Image by Ted Eytan licensed under Creative Commons.

If you run a business in DC, the city can’t force you to keep running it — unless you run a full service gas station and can’t get approval from the Gas Station Advisory Board (GSAB). Unfortunately, the GSAB has not had members since 2008, so there's no one to get approval from. This GSAB law effectively prevents DC gas stations from being replaced by other things.

Without the option to petition the GSAB to close their service station, a landowner in Petworth is suing the city. The owner wants to sell the land to a developer who will turn it into housing.

Why do we even have a Gas Station Advisory Board?

In the 1970s, many gas stations in DC were converting from full service gas stations — that is, places where mechanics can fix your car — into “gas and go” stations without additional car-support services. From the 1979 committee report on the bill, the city banned conversion of these stations in order to “protect the needs of the driving public.” The GSAB was created to advise the mayor on whether to grant an exemption to the conversion ban.

Over time, the law proved ineffective. In 2014 Mayor Vincent Gray proposed omnibus legislation eliminating boards and commissions without current members or relevant purpose, including the GSAB. In response, the Council voted to strengthen the power of the GSAB to restrict the closure of full service gas stations, defined as where cars can be serviced by mechanics. The GSAB received expanded powers, but both Mayors Gray and Muriel Bowser refused to appoint members to the Board.

The closed gas station at 22nd and P Streets. Image by the author.

The GSAB reviews petitions for exemptions from operating service stations. Crucially, only service station operators are entitled to file a petition, and the GSAB may only support granting an exemption when the operator is “experiencing extreme financial hardship” and when there is another service station within one mile. If the GSAB supports an exemption, the Mayor has 60 days to determine if they are in agreement with the board.

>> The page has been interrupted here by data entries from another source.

PBEsol gives GeSc2Se2Te2 [R-3m, rhombohedral] (remark: without LO-TO splitting) a highest Γ-point phonon frequency of 256 cm^-1.
PET-OMat-S (machine-learned potential) gives PbSnZnSe3 [P3m1] (remark: without LO-TO splitting) a highest Γ-point phonon frequency of 206 cm^-1.
PET-MAD-S 1.6+D3(BJ) (machine-learned potential) gives GeH3BrClF [Pnma] (remark: without LO-TO splitting) a highest Γ-point phonon frequency of 2212 cm^-1.
MACE-MPA-0 (machine-learned potential) gives Pb2Cd2S3Te [P4mm, tetragonal] (remark: without LO-TO splitting) a highest Γ-point phonon frequency of 312 cm^-1.
EAM (force field) predicts that TaPt2Ni [I-4m2, tetragonal] (remark: without LO-TO splitting) has a highest Γ-point phonon frequency of 203 cm^-1.
r²SCAN predicts that Sn3Si2GeN8 [Cm, monoclinic] (under an applied pressure of 5 GPa) (remark: without LO-TO splitting) has a highest Γ-point phonon frequency of 916 cm^-1.
HSE06+D3(BJ) gives p-chloranil (C6Cl4O2) (under an applied pressure of 4.5 GPa) (remark: without LO-TO splitting) a highest Γ-point phonon frequency of 1788 cm^-1. Experimentally, C6Cl4O2 (P21/c) at ambient pressure has a highest zone-centre phonon of 1690 cm⁻¹ (powder, FTIR absorption).
PBEsol gives CuAu-type InGaP2 (-1.2% (001) biaxial strain) (remark: without LO-TO splitting) a highest Γ-point phonon frequency of 344 cm^-1. When unstrained InGaP2 (alloy, F-43m) is measured, the highest zone-centre phonon is 372 cm⁻¹ (infrared transmission).
optPBE-vdW gives Be4RuGe [F-43m, cubic] (remark: without LO-TO splitting) a highest Γ-point phonon frequency of 744 cm^-1.
HSE06 gives NbNiMo4 [Cmmm, orthorhombic] (remark: without LO-TO splitting) a highest Γ-point phonon frequency of 256 cm^-1.
SevenNet-l3i5 (machine-learned potential) gives GePb5C5Sn [Pmm2, orthorhombic] (remark: without LO-TO splitting) a highest Γ-point phonon frequency of 553 cm^-1.
LDA gives Fe2Co2Ga [R-3m] (remark: without LO-TO splitting) a highest Γ-point phonon frequency of 290 cm^-1.
SevenNet-0 (machine-learned potential) gives Li2CdSiSe4 [I-42m, tetragonal] (remark: without LO-TO splitting) a highest Γ-point phonon frequency of 396 cm^-1.
MACE-MPA-0 (machine-learned potential) predicts that HfNiGe [P4/nmm, tetragonal] (remark: without LO-TO splitting) has a highest Γ-point phonon frequency of 226 cm^-1.
PET-OMAD-S (machine-learned potential) predicts that BYNO (Ba2YNbO6) [Fm-3m, cubic] (remark: without LO-TO splitting) has a highest Γ-point phonon frequency of 788 cm^-1. When it is measured, the highest zone-centre phonon is 806 cm⁻¹ (powder, Raman).
MACE-MPA-0 (machine-learned potential) gives VRu3 [Pm-3m, cubic] (remark: without LO-TO splitting) a highest Γ-point phonon frequency of 146 cm^-1.
PBEsol predicts that CoPt6Ni [P4/mmm, tetragonal] (remark: without LO-TO splitting) has a highest Γ-point phonon frequency of 212 cm^-1.
PET-MAD-S 1.6 (machine-learned potential) predicts that Ba2TiSTe2Se [Immm, orthorhombic] (remark: without LO-TO splitting) has a highest Γ-point phonon frequency of 225 cm^-1.
PBEsol predicts that α-niobium dioxide (+0.5% (001) biaxial strain) (remark: without LO-TO splitting) has a highest Γ-point phonon frequency of 739 cm^-1.
MACE-MPA-0 (machine-learned potential) gives Rb2LiCrH6 [P-3m1, trigonal] (remark: without LO-TO splitting) a highest Γ-point phonon frequency of 1440 cm^-1.
rev-vdW-DF2 gives Hf2TeSe6 [P-31m] (remark: without LO-TO splitting) a highest Γ-point phonon frequency of 220 cm^-1.
rVV10 predicts that TiPt2Se3Te3 [P3m1, trigonal] (remark: without LO-TO splitting) has a highest Γ-point phonon frequency of 255 cm^-1.
r2SCAN+D3(BJ)-ATM gives silicon dioxide (SiO2) [I41/amd, tetragonal] (initial space group I41/amd) (remark: without LO-TO splitting) a highest Γ-point phonon frequency of 1264 cm^-1. Experiment gives SiO2 (P42/mnm) a highest zone-centre phonon of 966.2 cm⁻¹ (Raman).
PET-OMat-S (machine-learned potential) gives Co4InNi [P-6m2] (remark: without LO-TO splitting) a highest Γ-point phonon frequency of 288 cm^-1.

Property owners are trying to redevelop gas stations anyway

Since the Gas Station Advisory Board has not been constituted for nearly 12 years and property owners have no one to petition, there is no way for a property owner to redevelop a service station. However, that hasn’t stopped developers in Georgetown and Dupont Circle.

In 2016, a developer in Georgetown wanted to redevelop the service station at Pennsylvania Avenue and M Street. Rather than going through the GSAB process, the District Council passed emergency legislation exempting service stations which applied for Zoning Commission relief between May 2 and August 1 — theoretically applying to any service station but really just applying to the station in Georgetown.

Again in 2016, the landowner of the Sunoco Station at 22nd and P Streets in Dupont Circle (within my ANC Single Member District) applied for historic preservation review of a nine-story residential building. After receiving a staff report recommending significant revisions, the applicant withdrew the application and seem to have put redevelopment plans on hold — but not before terminating the month-to-month lease of the service station operator on December 31 of that year.

Image by Jamelle Bouie used with permission.

After closing a gas station within the District of Columbia, environmental regulations require gas pumps and underground tanks to be removed within sixty days. The Department of Consumer and Regulatory Affairs (DCRA) processed these permits without reference to the GSAB.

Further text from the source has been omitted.